It would take a special breed of human beings to pass a law making it a crime to offer water and food to another human in need, such as while waiting in line to vote. But that is what Georgia’s Republicans in control of the state have done as part of a new law intended to stave off non-existent electoral fraud.
For good measure, Gov. Brian Kemp, flanked by six European American men, signed the bill, in private, on March 25, within hours of its passage, a painting of a slave plantation in the background. And when Democratic State Rep. Park Cannon, an African American, knocked on his door to be let in to witness the signing, state troopers arrested, charged and literally hauled her off to jail.
The goal is obviously to defeat Georgia’s first African American Senator, the Rev. Raphael Warnock, next year and retake control of the Senate.
This is, of course, not the first time that the Republican Party, acting on behalf of its financial masters, has aggressively sought to suppress voting. It has been the party’s election strategy ever since its leaders realized changing demographics could make it a permanent minority. In fact, Republicans launched an assault on voting rights after Barack Obama was elected president in 2008 that is eerily similar to what is going on now.
“After America elected its first black president, operatives throughout the apparatus and their allied office holders systematically kindled the irrational conviction that Barack Obama had won through massive voter ‘fraud’ and unless a battery of new laws prevented it, such fraud would be used to ‘steal’ more elections,” Nancy McLean recounted in her book “Democracy in Chains.” The lie did not originate with Donald Trump.

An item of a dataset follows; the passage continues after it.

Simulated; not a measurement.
{"formula": "KBaEuWO6", "space_group": "F-43m", "property": "refractive index and optical absorption", "method": {"name": "r²SCAN by independent particles, moved to HSE06's gap, without excitons, local fields, phonons or spin–orbit coupling", "program": "dft", "known_error": "We have no test on magnets, and in our tests on 54 other crystals with direct gaps over 1.2 eV, it missed the refractive index measured below the gap by 3% on average."}, "notes": ["Spin–orbit coupling, which is left out, splits a partly filled f shell, and may change the gap and this spectrum markedly.", "The onsets share the error of HSE06's gap. We have no test on trivalent europium, whose empty 4f level may set the gap, and in our tests on three chalcogenides of divalent europium, whose gaps start from 4f levels, HSE06 was 1 to 1.5 eV narrower than the measured gap.", "The remaining notes are on the crystal's structure and ground state.", "r²SCAN puts Eu's filled 4f levels too high, which narrows the gap of a compound of divalent Eu or closes it, and its volume can be 5% too small. It also binds trivalent Eu too weakly, by about 0.6 eV for each Eu atom beyond its usual error, in our test against measurement.", "Beside the open 4f shell of trivalent Ce, Eu or Yb, the gap in r²SCAN usually opens at the 4f levels, and was 4 to 8 times too narrow in our tests on five oxides.", "r²SCAN can choose the wrong magnetic order, or give one to a crystal that really has none."], "caution": "Some of these results are doubtful; see the notes after them.", "values": {"refractive_index_at_long_wavelengths": 1.98, "electronic_permittivity": 3.91, "refractive_index_at_589_nm": 2.03, "abbe_number": 26, "onset_of_direct_absorption_at_1_per_μm_eV": 3.55, "onset_above_band_gap_eV": 0.2, "onset_of_direct_absorption_at_10_per_μm_eV": 3.65, "direct_absorption_at_589_nm_per_μm": 0, "efficiency_of_an_ideal_solar_cell_0.5_μm_thick_by_direct_absorption_percent": 1.0}, "structure": {"cell": {"a": 8.423}, "sites": [["K", "4a", 0, 0, 0], ["Ba", "4b", 0.5, 0.5, 0.5], ["Eu", "4c", 0.25, 0.25, 0.25], ["W", "4d", 0.75, 0.75, 0.75], ["O", "24g", 0.5215, 0.25, 0.25]], "relaxed_in": "r²SCAN", "starting_structure": "a calculated one from the Materials Project"}, "ground_state": {"method": "r²SCAN", "program": "dft", "energy_above_hull_meV_per_atom": 10, "magnetic_order": "ferromagnetic", "kind_of_order_is_decided_in_this_method": false}, "notes_on_the_results": {"notes": ["Every transition is moved up by 2.83 eV, which makes the least direct gap 3.53 eV, as in HSE06. The band gap in HSE06 is 3.35 eV, and without phonons nothing is absorbed between the two.", "The transition across r²SCAN's least direct gap, at L, is forbidden or nearly so: its Kane energy 2|p|²/m is under 0.01 eV. No transition at that point up to 3.0 eV higher has a mean Kane energy of 1 eV.", "The polarisations' onsets lie close together: their spread, from where one reaches 1 per μm to where all do, is 0.03 eV.", "Up to 11 eV, the mean ε₂, smoothed by 0.1 eV, has peaks of 1.7 at 3.7 eV, 0.95 at 5.5 eV and 7.8 at 7.7 eV.", "The shift exceeds the gap that it corrects, so the strength of the absorption near the edge is uncertain. Where that absorption is strong, the index is uncertain too, even at long wavelengths. In a magnet one shift for all transitions is crude, and those within an ion's own shell, which colour many such crystals, are missing. Its magnetic order, with its orbitals, has less symmetry than the given structure, and so adds to any difference between polarisations. Domains, or warmth, would average that part out. If p, d or f levels of W form a band edge, spin–orbit coupling mixes them, which can brighten a weak or forbidden transition, though not one that parity forbids. r²SCAN misplaces the f levels of Eu, so the transitions from or to them are unreliable.", "The order of its spins splits polarisations that the given structure makes alike, so the spread of the onsets is unsure, and the birefringence may owe something to that order.", "The remaining notes are on the crystal's structure and ground state.", "Its Eu has a moment of about 6 μB, which marks it as trivalent, or nearly so. The real trivalent ion has no moment in its ground state, since its orbital moment, which is left out here, cancels its spin. r²SCAN also puts its one empty majority-spin 4f level at or just above the Fermi level, which closes any real gap or makes it far too narrow.", "The magnetic order is undecided, since the lowest states are too close to rank with confidence.", "A distortion to a lower symmetry strains the crystal by up to 0.5% and shifts atoms by up to 0.01 Å, which is averaged out in the structure that is given."]}, "run_times": {"this_property": ["HSE06 single point (10 atoms, 4×4×4 k-mesh, spin-polarised): 21 s on 16 vCPUs (Intel Xeon).", "r²SCAN single point with independent-particle optics (10 atoms, 7×7×7 k-mesh, 100 bands, k·p interpolation between the k-points, spin-polarised): 2.9 min on 4 vCPUs (Intel Xeon).", "r²SCAN single point with independent-particle optics (10 atoms, 7×7×7 k-mesh, 1 k-point for the optics, 36 empty bands, spin-polarised): 2.0 min on 4 vCPUs (Intel Xeon).", "Together these used 25 vCPU-minutes."]}}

Legislators in 41 states “introduced more than 180 bills to restrict who could vote and how.” McLean noted, “The measures would most reduce the political influence of low-income voters and young people, who had been inclining leftward . . . America had not witnessed such a burst of limits on voting rights since the mass disenfranchisement instituted by southern states a century ago.”

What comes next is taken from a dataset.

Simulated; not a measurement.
{"formula": "VMo2Si6", "space_group": "C222", "property": "electron–phonon coupling and superconductivity", "method": {"name": "An attempt at harmonic phonons and their coupling to the electrons by linear response in r²SCAN, without spin–orbit coupling, and then at the isotropic Eliashberg equations, with an assumed μ* of 0.13, the conventional value (arXiv:cond-mat/9604124), which we take at the phonons' root mean square energy", "program": "dft", "known_error": "In our tests on 39 superconductors it gave 0.3 to 5.5 times the measured transition temperature, and typically 1.3 times, on 20 its λ was typically 1.5 times the value inferred from experiment, and a few metals that hardly superconduct, or don't, got transitions of up to 12 K."}, "notes": ["The DFT code relaxed the crystal again in r²SCAN, where its volume is the same. Linear response gave its harmonic phonons and their coupling to the electrons, on a mesh that stands for a supercell 11 Å wide. The electrons' smearing of 0.4 eV, with which the phonons were calculated, can hide a weak charge-density wave. For the sums over the Fermi surface, the phonons and their coupling were interpolated onto a much denser mesh.", "With an eighth of the points on the mesh for the Fermi surface, λ comes out within 1%. The full mesh's density of states is within 3% of the converged one. The phonons' own mesh wasn't refined. At q = (0, 0, 0.5), q = (0, 1, 0.5) and q = (0.5, 0.5, 0.5) in the reciprocal axes of the cell that is given, where a distortion would double the primitive cell, the phonons are merely interpolated, so an instability there could be missed."], "caution": "Some of these results are doubtful; see the notes after them.", "values": {"electron_phonon_coupling_lambda": null, "superconducting_temperature_K": null}, "structure": {"cell": {"a": 4.579, "b": 7.955, "c": 6.448}, "sites": [["V", "2a", 0, 0, 0], ["Mo", "4k", 0.25, 0.25, 0.6662], ["Si", "4g", 0, 0.3389, 0], ["Si", "8l", 0.2473, 0.4194, 0.3286]], "relaxed_in": "r²SCAN", "starting_structure": "a calculated one from the Alexandria database"}, "ground_state": {"method": "r²SCAN", "program": "dft", "energy_above_hull_meV_per_atom": 20, "magnetic_order": "antiferromagnetic", "kind_of_order_is_decided_in_this_method": false}, "notes_on_the_results": {"notes": ["No value is given. The ground state has moments, which a run in PBEsol didn't keep, and this calculation is of the crystal without them.", "The run's numbers follow all the same. They may be far off.", "Coupling: λ = 0.22, with 0.26 states per eV per atom at r²SCAN's Fermi level. The phonons that couple have a logarithmic mean of 30.7 meV and a root mean square of 34.1 meV, so λ⟨ω²⟩ = 259 meV². That product goes inversely as the mass of the atoms that move, so it weighs light atoms most, and compares the strength of scattering only between crystals of like masses. The highest phonon is 57.1 meV.", "Phonons under 30.1 meV give half of λ. By wavevector, the 34% of the zone that couples most strongly gives half. The three lowest of the 27 branches give 27%. By the atoms that move, V gives 0.02, Mo gives 0.08 and Si gives 0.12.", "Transition: the isotropic Eliashberg equations give none down to 0.1 K with an assumed repulsion of μ* = 0.13, or even 0.10.", "The coupling makes the electrons 1 + λ = 1.22 times as heavy, and with that their heat capacity over the temperature is γ = 6.73 mJ/(mol K²) per formula unit. The bands alone give a plasma energy of E = 2.6 eV and a Fermi speed of v = 0.36 × 10⁶ m/s, in the mean over directions. With no isotropic transition, no gap, penetration depth or coherence length is given.", "The remaining notes are on the crystal's structure and ground state.", "The magnetic order is undecided, since the lowest states are too close to rank with confidence. Only some starts reach its moments, and DFT often gives such a metal moments that the real one lacks, so this one's may not be real."]}, "run_times": {"this_property": ["r²SCAN single point, 2 runs (9 atoms): 5 s (90 k-points) and 14 s (768 k-points) on 4 vCPUs (AMD EPYC).", "r²SCAN relaxation (9 atoms, 320 k-points, 3 steps): 5 s on 16 vCPUs (Intel Xeon).", "r²SCAN DFPT electron–phonon coupling with its ground state, Boltzmann resistivity and Eliashberg equations (9 atoms, 432 k-points, 16-point q-mesh, 8,192-point fine k- and q-mesh): 37 min on 60 vCPUs (Intel Xeon).", "Together these used 37 vCPU-hours."]}}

Twelve years later, Trump claimed “massive fraud” and a “stolen election” in 2020. His supporters stormed the Capitol — and Republican legislators in 43 states have “proposed at least 250 laws that would limit mail, early in-person and Election Day voting with such constraints as stricter ID requirements, limited hours or narrower eligibility to vote absentee,” The Washington Post reported, citing Brennan Center for Justice data. “The measures are likely to disproportionately affect those in cities and Black voters in particular who overwhelmingly vote Democratic,” The Post said.
The law, the opening salvo for this trench warfare against voting rights, is noted also for its other extreme measures, including taking away the elections power of the secretary of state and imposing restrictions on county election boards, thus positioning the state to intervene in the outcome of an election.
President Joe Biden has denounced the law and similar measures passed or under consideration in other states, calling them “sick” and “un-American.” Biden, in fact, signed an executive order on March 7, the 56th anniversary of “Bloody Sunday,” when Alabama state troopers brutally attacked hundreds of marchers on the Edmund Pettus Bridge in Selma. He signed the order “to make it easier for eligible voters to register to vote and improve access to voting.”
Democrats, who almost immediately sued Georgia, have been trying for years to enact legislation strengthening and expanding voting rights, especially since the U.S. Supreme Court on June 25, 2013, voided a section of the 1965 Voting Rights Act that required a number of states — including Georgia — with a history of voter suppression to seek pre-clearance from the federal government for any election law changes.
After gaining control of the U.S. House in 2018, Democrats approved a bill to restore and expand voting rights. All Republicans opposed it and the measure stalled in the then Republican-controlled U.S. Senate. Democrats passed a similar bill, again with no House Republican support. Democrats, now with a slim Senate majority, would normally be able to pass it but, even though they are now in the minority, any Republican Senator can block its passage simply by opposing it, requiring 60 votes for passage. Democrats are now mulling over whether they should use their majority to abolish or modify this maneuver, known as the filibuster, for this and other key Boden agenda items.
Meanwhile, Florida, which is among states passing or proposing more voter suppression measures, has gone a step further by passing a bill which is clearly intended to intimidate protesters, including those demonstrating against electoral shenanigans by the state, and blackmail local governments into acquiescence. The law is ostensibly directed at protests that turn into “riots” but peaceful demonstrations have been known to have been infiltrated by agents provocateurs to create mischief.
It is no surprise that Lady Justice covered her eyes, not to symbolize that justice is blind – it has never been – but to avoid witnessing such undemocratic behavior.
Or that the Liberty Bell cracked not just because of construction flaws but in sounding the alarm that American democracy is fragile enough to be in constant jeopardy.
Even an inanimate statue and a metallic bell want to warn about those who would be convinced, to paraphrase Psalm 23, that goodness and mercy shall follow them all the days of their lives and they shall dwell in the House of Trump forever.
And Lady Liberty holds aloft her torch so they cannot reach it.